Then there’s the trash collectors. They have a truly awful job, but we pay an arm and a leg for trash pick-up (although I’m sure that never sees their pockets), and we only put our trash out every OTHER week since we don’t have a lot. I’m also puzzled at the logistics of tipping the trash collectors. Do you tape an envelope to the can? What if they don’t see it, or worse, it goes in the truck with the rest of the garbage? I’m also rationalizing not giving them a tip because we only put our trash out every other week, giving them a “gift” on weeks off. Don’t say it, I know: I’m awful.

And it’s not about the measly 20 bucks, or anything, and when Matt and I eat out we always, always tip 20%, but I guess it runs on principal. There has to be a cut-off: for a hair dresser, a personal trainer (which I think I will purchase a small gift for), or a newspaper delivery person, they are providing a service for you that is extra, right? It’s right to acknowledge them during the holidays, but where does it end? Looking online, it doesn’t. Also, that Emily Post MUST be a multi-millionaire.

So please let me know what you do to acknowledge the mail carrier and any other folks in your tipping/gifting arena. I put a snazzy poll on the side of the blog (well, it’s snazzy for me, anyway). And please leave a comment if you have good gift ideas. I’m thinking a gift card to Wawa or Dunkin’ Donuts may be nice.
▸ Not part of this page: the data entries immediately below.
TlAlPAs (space group No. 156), on the lattice of InAlPAs; PET-MAD-S 1.6+D3(BJ) (machine-learned potential); elastic constant C44 22.14 GPa; Poisson's ratio (Hill average) 0.336; longitudinal speed of sound in a polycrystal 4.384 km/s; transverse speed of sound in a polycrystal 2.181 km/s; elastic Debye temperature 252.8 K
HfZrNbN3 (space group No. 107); MACE-MPA-0 (machine-learned potential); elastic constant C44 80.75 GPa; Poisson's ratio (Hill average) 0.320; longitudinal speed of sound in a polycrystal 6.726 km/s; transverse speed of sound in a polycrystal 3.458 km/s; elastic Debye temperature 507.8 K
ThOS (space group No. 129); SevenNet-l3i5 (machine-learned potential); elastic constant C44 49.40 GPa; Poisson's ratio (Hill average) 0.308; longitudinal speed of sound in a polycrystal 4.829 km/s; transverse speed of sound in a polycrystal 2.542 km/s; elastic Debye temperature 323.2 K
RbClF2 (space group No. 166); PET-MAD-S 1.6 (machine-learned potential); elastic constant C44 13.67 GPa; Poisson's ratio (Hill average) 0.286; longitudinal speed of sound in a polycrystal 3.470 km/s; transverse speed of sound in a polycrystal 1.901 km/s; elastic Debye temperature 236.4 K
B2NP (space group No. 187); rev-vdW-DF2; elastic constant C44 9.01 GPa; Poisson's ratio (Hill average) 0.293
CoPtNi2 (space group No. 166); EAM (force field); elastic constant C44 54.86 GPa; Poisson's ratio (Hill average) 0.353; longitudinal speed of sound in a polycrystal 4.492 km/s; transverse speed of sound in a polycrystal 2.141 km/s; elastic Debye temperature 314.2 K
Ge3C (space group P-4m2); vdW-DF; elastic constant C44 68.25 GPa; Poisson's ratio (Hill average) 0.203; Vickers hardness (empirical estimate) 8.127 GPa; longitudinal speed of sound in a polycrystal 5.360 km/s; transverse speed of sound in a polycrystal 3.273 km/s; elastic Debye temperature 403.3 K
FePtPd6 (space group No. 123); MACE-MPA-0 (machine-learned potential); elastic constant C44 96.65 GPa
ordered AlAs0.5Sb0.5 (space group No. 160); PET-MAD-S 1.6 (machine-learned potential); elastic constant C44 29.55 GPa
W; DFT-LDA; elastic constant C44 150.5 GPa; Poisson's ratio (Hill average) 0.294; longitudinal speed of sound in a polycrystal 5.258 km/s; transverse speed of sound in a polycrystal 2.838 km/s; elastic Debye temperature 379.2 K; vs measured: C44 = 160 GPa (bcc), Poisson's ratio = 0.28 (bcc), longitudinal speed of sound = 5.22 km/s (ultrasonic), transverse speed of sound = 2870 m/s (bcc), Debye temperature = 400 K (calorimetric, low-temperature limit)
TiO2 (space group No. 136), on the lattice of SnO2; PET-MAD-S 1.6 (machine-learned potential); elastic constant C44 95.45 GPa; Poisson's ratio (Hill average) 0.196; longitudinal speed of sound in a polycrystal 7.950 km/s; transverse speed of sound in a polycrystal 4.891 km/s; elastic Debye temperature 700.2 K; vs measured: unstrained TiO2 (P42/mnm): C44 = 124 GPa, Poisson's ratio = 0.28 (296 K, purity 99.6%, sample density 4.01 g/cm3), longitudinal speed of sound = 9.26 km/s (Voigt-Reuss-Hill average of measured elastic constants); unstrained TiO2 (rutile, P42/mnm): transverse speed of sound = 5400 m/s (average value), Debye temperature = 760 K
Mo2RuCo (space group P4/mmm); MACE-MPA-0 (machine-learned potential); elastic constant C44 118.6 GPa; Poisson's ratio (Hill average) 0.329; longitudinal speed of sound in a polycrystal 6.057 km/s; transverse speed of sound in a polycrystal 3.058 km/s; elastic Debye temperature 423.6 K
palladinite (PdO); GGA-PBEsol; elastic constant C44 28.58 GPa; Poisson's ratio (Hill average) 0.407; longitudinal speed of sound in a polycrystal 5.296 km/s; transverse speed of sound in a polycrystal 2.093 km/s; elastic Debye temperature 306.1 K
Ga3Al3AsSb5 (space group No. 156); PET-OMAD-S (machine-learned potential); elastic constant C44 24.81 GPa; Poisson's ratio (Hill average) 0.270; Vickers hardness (empirical estimate) 4.202 GPa; longitudinal speed of sound in a polycrystal 4.271 km/s; transverse speed of sound in a polycrystal 2.399 km/s; elastic Debye temperature 262.1 K
ZrMoN2 (space group P-3m1); PET-OMat-S (machine-learned potential); elastic constant C44 183.6 GPa
BiMnO2S (space group No. 99); MACE-MPA-0 (machine-learned potential) (remark: doubtful: it relaxed to a cell whose proportions differ from the given one's by over 8%); elastic constant C44 24.51 GPa; Poisson's ratio (Hill average) 0.326; longitudinal speed of sound in a polycrystal 4.855 km/s; transverse speed of sound in a polycrystal 2.465 km/s; elastic Debye temperature 324.0 K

Oh, and Happy Holidays (isn't that what it's all about?!)!


  1. Hi Kathryn!
    This is a question I have asked MANY people this year!!! I MIGHT give both my mail man and trash guys a little something....but haven't decided yet. Tough decision, and fabulous BLOG post!

    Leigh Ann

  2. I started tipping my mail carrier about 10 years ago because (in the olden days) I did a lot of mail orders, hence many catalogues and packages. So I started with $10 and worked my way up to $20, I often see him during the day or around town and he is very friendly. In past years Dave has given the garbage collectors a 6 pack of beer, not sure if he still does. But I know what you mean, where does it stop? I also keep my UPS man very busy and may tip him this year. But I was surprised when the AAA guy came out to install a new battery and was clearly miffed when I didn't tip. Going on the internet, turns out many would have tipped him. But I must admit to stiffing my hairdresser--I purposely don't get my haircut during the holidays!


  3. I never tip unless its like a delivery or at a resturant. I've never tipped my mail person because its usually 3 or 4 different people and for a while they never got our addresses correct. My trash people, well, they're messy and randonly toss the can wherever. So no, no money for them. I do tip my hairdresser, but I really hate the hair cut I just got, but I still tipped her.

  4. I tip our paper carrier, always have. In the past it was a teenager, then for many years a retiree, and now I don't know who. These people are obviously working to supplement their family income. I mean, who in their right mind is out and about in freezing weather at 6 a.m.? I also tipped the AAA guy when I needed a flat tire changed a couple times. I gave the woman who colors my hair a $20 gift card--she owns the shop and I don't tip otherwise. I'm happy with the new young woman who cuts my hair and added and extra $5 to my usual tip. As to the mailman, a definite "NO". They receive excellent wages, benefits, and retirement, and I believe there's a limit on the monetary value of what they can accept. All he does is stuff the mail in the mailbox, from his truck. I would feel differently if he walked the route, and especially if I were elderly and he kind of kept an "eye out" for my welfare. I took an informal poll at work on tipping the mailman, and here in the Easton area no one does. As far as teachers go, they are also compensated well, but I gave gifts to your teacher up to fifth grade, but stopped when you got to the middle school and had several teachers. The room mother organized a joint gift when your sister was in elementary school, and I think that's the way to go. People around here (from my poll) also don't tip trash collectors routinely, but do tip when they put out a lot of garbage due to moveing or remodeling.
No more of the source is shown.